What are Scenarios?
Scenarios allow you to test different configurations of the same simulation without duplicating your entire workspace. Each scenario can override specific variable values and formula expressions, letting you quickly compare how your economy behaves under different conditions.
Think of scenarios as "what-if" configurations: What if player level starts at 10 instead of 1? What if the base reward is 50 gold instead of 25? What if the difficulty multiplier is 2.0 instead of 1.5? Scenarios let you answer these questions by running the same simulation with different starting values.
Creating Scenarios

Every workspace starts with a Control scenario, which uses the baseline values of all your variables and formulas. This is your default configuration - the "normal" state of your simulation.
To create a new scenario:
- Click the Scenario dropdown in the toolbar
- Click Add new scenario
- Give your scenario a name and optional description
- Configure variable and formula overrides
Variable Overrides
Variables are the primary way to customize scenarios. You can override any variable's value in a scenario, which will be used instead of the baseline value during simulation.

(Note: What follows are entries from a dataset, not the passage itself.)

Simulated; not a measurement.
{"formula": "Y4Ti3GeO14", "space_group": "R-3m", "property": "Bader charges", "method": {"name": "r²SCAN, with Bader's analysis of the density", "program": "our DFT code", "known_error": "In our tests on over 100 crystals, our DFT code's and VASP's mean charges of an element differed by 0.01 e in the median, and by about 0.3 e at most, in perchlorates, where our DFT code's match a calculation with all the electrons."}, "notes": ["Sites are numbered by element in the order of the structure's list, and are given only where an element's atoms differ by 0.05 e or more.", "A Bader charge is not an oxidation state: in a salt it's usually smaller, and in an alloy it also counts how the atoms share the space.", "Our own script averages the atoms' charges, and gives any maximum of the density on a bond between two like atoms of a non-metal or metalloid to those atoms.", "The remaining notes are on the crystal's structure and ground state.", "In a wide-gap oxide of Ti, V, Nb, Ta, Mo or W, the gap in r²SCAN is typically 0 to 15% below the measured edge of absorption, by our tests."], "values": {"mean_charges_e": {"Y": 2.26, "Ti": 2.39, "Ge": 2.55, "O": -1.34}, "charges_of_unlike_sites_e": {"O1": -1.45, "O2": -1.33, "O3": -1.31}, "mean_basin_volumes_Å3": {"Y": 12.1, "Ti": 6.8, "Ge": 6.2, "O": 12.8}}, "structure": {"cell": {"a": 7.116, "c": 17.373}, "sites": [["Y", "3a", 0, 0, 0], ["Y", "9d", 0.5, 0, 0.5], ["Ti", "9e", 0.5, 0, 0], ["Ge", "3b", 0, 0, 0.5], ["O", "6c", 0, 0, 0.1255], ["O", "18h", 0.132, 0.868, 0.4435], ["O", "18h", 0.1362, 0.8638, 0.6949]], "relaxed_in": "r²SCAN", "starting_structure": "a guess, made by putting other elements into another crystal's structure, and relaxing or resizing it with learned potentials"}, "ground_state": {"method": "r²SCAN", "program": "our DFT code", "energy_above_hull_meV_per_atom": 6, "magnetic_order": "none"}, "run_times": {"this_property": ["Our DFT code, r²SCAN single point with Bader charges (22 atoms, 196 k-points): 36 s on 4 vCPUs (AMD EPYC)."]}}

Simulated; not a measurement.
{"formula": "MoSe3SBr", "space_group": "P-1", "property": "band gap", "method": {"name": "HSE06, without phonons or spin–orbit coupling, but for the values that name the coupling", "program": "dft", "known_error": "We have no test on such crystals, and in our tests on other compounds of early transition metals HSE06 was usually wider than the measured gap, mostly an edge of absorption, by 0.4 to 1.0 eV."}, "notes": ["HSE06's band edges were sought on its k-mesh, at points where the ground state's bands lie at or near their edges, and where its own levels pointed to a narrower gap. So a place that symmetry doesn't fix is usually taken from those bands, and is only rough.", "Coordinates of k are in the reciprocal axes of the conventional cell."], "values": {"band_gap_eV": 1.87, "gap_type": "indirect", "valence_top_at": "zone-boundary point k = (0, 0.5, −0.5)", "conduction_bottom_at": "near k = (−0.34, 0.11, 0.56)", "least_direct_gap_eV": 2.11, "least_direct_gap_at": "near k = (−0.17, 0.06, 0.52)", "band_gap_with_spin_orbit_eV": 1.86}, "structure": {"cell": {"a": 6.315, "b": 7.619, "c": 7.294, "alpha": 113.09, "beta": 100.7, "gamma": 103.97}, "sites": [["Mo", "2i", 0.2195, 0.4992, 0.0006], ["Se", "2i", 0.1268, 0.696, 0.3284], ["Se", "2i", 0.3939, 0.2004, 0.9073], ["Se", "2i", 0.4573, 0.5409, 0.752], ["S", "2i", 0.0177, 0.665, 0.8486], ["Br", "2i", 0.2506, 0.0791, 0.3837]], "relaxed_in": "r²SCAN+rVV10", "starting_structure": "a calculated one from the Open Quantum Materials Database"}, "ground_state": {"method": "r²SCAN+rVV10", "program": "dft", "energy_above_hull_meV_per_atom": 22, "band_gap_eV": 1.37, "magnetic_order": "none"}, "notes_on_the_results": {"notes": ["The gap with spin–orbit coupling is HSE06's, less the 0.01 eV that the coupling takes from the gap in r²SCAN on this structure."]}, "run_times": {"this_property": ["HSE06 single point with band energies (12 atoms, 60 k-points, bands at 9 k-points): 16 s on 32 vCPUs (AMD EPYC).", "r²SCAN single point (12 atoms, 36 k-points): 6 s on 4 vCPUs (AMD EPYC).", "r²SCAN single point (12 atoms, 150 k-points): 14 s on 16 vCPUs (Intel Xeon).", "r²SCAN single point with band energies, 2 runs (12 atoms, 36 k-points): 8 s (bands at 46 k-points) and 16 s (bands at 141 k-points) on 16 vCPUs (Intel Xeon).", "r²SCAN single point with band energies (12 atoms, 36 k-points, bands at 15 k-points): 22 s on 4 vCPUs (Intel Xeon).", "r²SCAN+SOC single point with band energies (12 atoms, 36 k-points, with a search for the band edges over many further k-points): 20 s on 16 vCPUs (Intel Xeon).", "Together these used 26 vCPU-minutes.", "Of these, the runs added for a study of the band edges with spin–orbit coupling (methods run: r²SCAN, r²SCAN+SOC) used 17 vCPU-minutes.", "A calculation may also rest on runs that weren't added for it."]}}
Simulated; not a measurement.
{"formula": "IrCuZnGa", "space_group": "F-43m", "property": "Bader charges", "method": {"name": "r²SCAN, with Bader's analysis of the density", "program": "our DFT code", "known_error": "In our tests on over 100 crystals, our DFT code's and VASP's mean charges of an element differed by 0.01 e in the median, and by about 0.3 e at most, in perchlorates, where our DFT code's match a calculation with all the electrons."}, "notes": ["A Bader charge is not an oxidation state: in a salt it's usually smaller, and in an alloy it also counts how the atoms share the space.", "Our own script averages the atoms' charges, and gives any maximum of the density on a bond between two like atoms of a non-metal or metalloid to those atoms.", "Electrons between the atoms, as in an electride, count as an atom's unless the density has a maximum there.", "The values leave out spin–orbit coupling."], "values": {"mean_charges_e": {"Ir": -1.21, "Cu": 0.13, "Zn": 0.48, "Ga": 0.6}, "mean_basin_volumes_Å3": {"Ir": 19.9, "Cu": 11.5, "Zn": 10.6, "Ga": 11.4}}, "structure": {"cell": {"a": 5.979}, "sites": [["Ir", "4a", 0, 0, 0], ["Cu", "4b", 0.5, 0.5, 0.5], ["Zn", "4c", 0.25, 0.25, 0.25], ["Ga", "4d", 0.75, 0.75, 0.75]], "relaxed_in": "r²SCAN", "starting_structure": "a calculated one from the Alexandria database"}, "ground_state": {"method": "r²SCAN", "program": "our DFT code", "energy_above_hull_meV_per_atom": 75, "magnetic_order": "none"}, "run_times": {"this_property": ["Our DFT code, r²SCAN single point with Bader charges (4 atoms, 16×16×16 k-mesh): 17 s on 4 vCPUs (Intel Xeon)."]}}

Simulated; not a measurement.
{"formula": "SrCa3Cu2", "space_group": "C2/m", "property": "electric field gradients and quadrupole couplings", "method": {"name": "r²SCAN", "program": "dft", "known_error": "In our tests on 74 crystals, 83 quadrupole couplings of various elements lay typically 10% from the measured ones, and within 25% four times in five, though small ones can be far off."}, "notes": ["The gradients are for atoms at rest. Vzz is the tensor's principal value of largest size. A coupling is the size of eQVzz/h, for the isotope's tabulated quadrupole moment Q (Stone, IAEA, INDC(NDS)-0833, 2021). A site's number counts its element's sites in the structure's order."], "caution": "Some of these results are doubtful; see the notes after them.", "structure": {"cell": {"a": 17.603, "b": 4.211, "c": 12.569, "beta": 123.58}, "sites": [["Sr", "4i", 0.154, 0, 0.2421], ["Ca", "4i", 0.156, 0, 0.7517], ["Ca", "4i", 0.4117, 0, 0.0633], ["Ca", "4i", 0.4128, 0, 0.5527], ["Cu", "4i", 0.2348, 0, 0.5362], ["Cu", "4i", 0.2355, 0, 0.0378]], "relaxed_in": "r²SCAN", "starting_structure": "a calculated one from the Alexandria database"}, "values": {"sites": {"Sr": {"Vzz_1e21_V_per_m2": -2.81, "asymmetry": 0.35, "isotope": "87Sr", "quadrupole_coupling_size_MHz": 20.7, "highest_NQR_line_MHz": 3.42}, "Ca1": {"Vzz_1e21_V_per_m2": 1.69, "asymmetry": 0.54, "isotope": "43Ca", "quadrupole_coupling_size_MHz": 1.67, "highest_NQR_line_MHz": 0.346}, "Ca2": {"Vzz_1e21_V_per_m2": 1.77, "asymmetry": 0.93, "isotope": "43Ca", "quadrupole_coupling_size_MHz": 1.74, "highest_NQR_line_MHz": 0.339}, "Ca3": {"Vzz_1e21_V_per_m2": 1.69, "asymmetry": 0.92, "isotope": "43Ca", "quadrupole_coupling_size_MHz": 1.66, "highest_NQR_line_MHz": 0.324}, "Cu1": {"Vzz_1e21_V_per_m2": 3.63, "asymmetry": 0.53, "Vzz_axis": "at 87° to its shortest bond (to Cu)", "isotope": "63Cu", "quadrupole_coupling_size_MHz": 19.3, "highest_NQR_line_MHz": 10.1}, "Cu2": {"Vzz_1e21_V_per_m2": 3.19, "asymmetry": 0.76, "Vzz_axis": "at 85° to its shortest bond (to Cu)", "isotope": "63Cu", "quadrupole_coupling_size_MHz": 16.9, "highest_NQR_line_MHz": 9.26}}}, "ground_state": {"method": "r²SCAN", "program": "dft", "energy_above_hull_meV_per_atom": 16, "magnetic_order": "none"}, "notes_on_the_results": {"notes": ["By Löwdin's projections, Cu1's d orbitals hold 9.78 electrons, and dxy + dx²−y² − (dxz + dyz)/2 − dz² is 0.00, with z along the axis of Vzz; Cu2's d orbitals hold 9.78 electrons, and dxy + dx²−y² − (dxz + dyz)/2 − dz² is 0.00, with z along the axis of Vzz. These counts move charge from anions to cations, so they compare only between sites with like neighbours, and to about 0.03 electron. A positive imbalance makes Vzz more positive, but uneven p orbitals, which aren't counted, often outweigh it.", "At Sr, Ca1, Ca2 and Ca3, a coarser mesh of k-points may change the gradient by up to a quarter, or by 0.04 × 10²¹ V/m² where it is small.", "Where the asymmetry is near 1, Vzz's sign and axis say little."]}, "run_times": {"this_property": ["r²SCAN single point with electric field gradients, 2 runs (12 atoms): 25 s (240 k-points) and 34 s (540 k-points) on 16 vCPUs (AMD EPYC).", "r²SCAN single point (12 atoms, 240 k-points): 22 s on 16 vCPUs (AMD EPYC).", "Together these used 22 vCPU-minutes."]}}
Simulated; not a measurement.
{"formula": "TlAgSe", "space_group": "Pnma", "property": "Bader charges", "method": {"name": "r²SCAN, with Bader's analysis of the density", "program": "our DFT code", "known_error": "In our tests on over 100 crystals, our DFT code's and VASP's mean charges of an element differed by 0.01 e in the median, and by about 0.3 e at most, in perchlorates, where our DFT code's match a calculation with all the electrons."}, "notes": ["A Bader charge is not an oxidation state: in a salt it's usually smaller, and in an alloy it also counts how the atoms share the space.", "Our own script averages the atoms' charges, and gives any maximum of the density on a bond between two like atoms of a non-metal or metalloid to those atoms.", "The values leave out spin–orbit coupling.", "The remaining notes are on the crystal's structure and ground state.", "r²SCAN puts Cu's and Ag's filled d levels too high, so such a compound's gap is typically 0.6 to 1.1 eV too narrow, and can close.", "With spin–orbit coupling a gap in r²SCAN is usually too narrow, so it needn't be nearer the real one than the gap without."], "values": {"mean_charges_e": {"Tl": 0.5, "Ag": 0.26, "Se": -0.76}, "mean_basin_volumes_Å3": {"Tl": 27.4, "Ag": 20.1, "Se": 26.8}}, "structure": {"cell": {"a": 8.419, "b": 4.67, "c": 7.559}, "sites": [["Tl", "4c", 0.0035, 0.25, 0.181], ["Ag", "4c", 0.3268, 0.25, 0.9155], ["Se", "4c", 0.1812, 0.25, 0.6016]], "relaxed_in": "r²SCAN", "starting_structure": "a calculated one from the Materials Project"}, "ground_state": {"method": "r²SCAN", "program": "our DFT code", "energy_above_hull_meV_per_atom": 0, "magnetic_order": "none"}, "run_times": {"this_property": ["Our DFT code, r²SCAN single point with Bader charges (12 atoms, 144 k-points): 33 s on 4 vCPUs (AMD EPYC)."]}}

When to Override Variables:
- Starting Values: Test different starting player levels, currencies, or inventory states
- Configuration Values: Compare different difficulty settings, multipliers, or thresholds
- Boolean Flags: Enable or disable features (e.g., "Premium Active" vs "Free Player")
When you override a variable in a scenario, the override value is used during simulation instead of the baseline. Only the variables you explicitly override are changed - all other variables use their baseline values. Overrides are applied at the start of each simulation run.
Formula Overrides
Formulas can also be overridden in scenarios, allowing you to test different calculation methods or parameter values.
When to Override Formulas:
- Different Scaling: Test linear vs exponential growth formulas
- Parameter Changes: Adjust formula parameters (e.g., base damage, scaling factor)
- Expression Variations: Try different mathematical approaches to the same calculation
When you override a formula, the override expression is used instead of the baseline expression. Parameter bindings can be changed independently. Only the formulas you explicitly override are affected - all other formulas use their baseline values.
Using Scenarios
Use the Scenario dropdown in the toolbar to switch between scenarios. The active scenario is highlighted, and all simulations you run will use the active scenario's overrides.
When you run a simulation:
- The active scenario's overrides are applied
- The simulation runs with the overridden values
- Results are saved with the scenario information
- You can compare results across different scenarios
Each saved simulation remembers which scenario was used, so you can easily track which configuration produced which results. To compare scenarios, run a simulation with one scenario, switch to another, run the same simulation again, and compare the results in the Graph View or Analysis panel.
Scenarios vs Layers
Scenarios and Layers serve different purposes:
- Layers: Organize your simulation structure (separate flows, different execution priorities)
- Scenarios: Test different configurations (different values, same structure)
You can combine both: use layers to organize your simulation, and scenarios to test different configurations of that structure.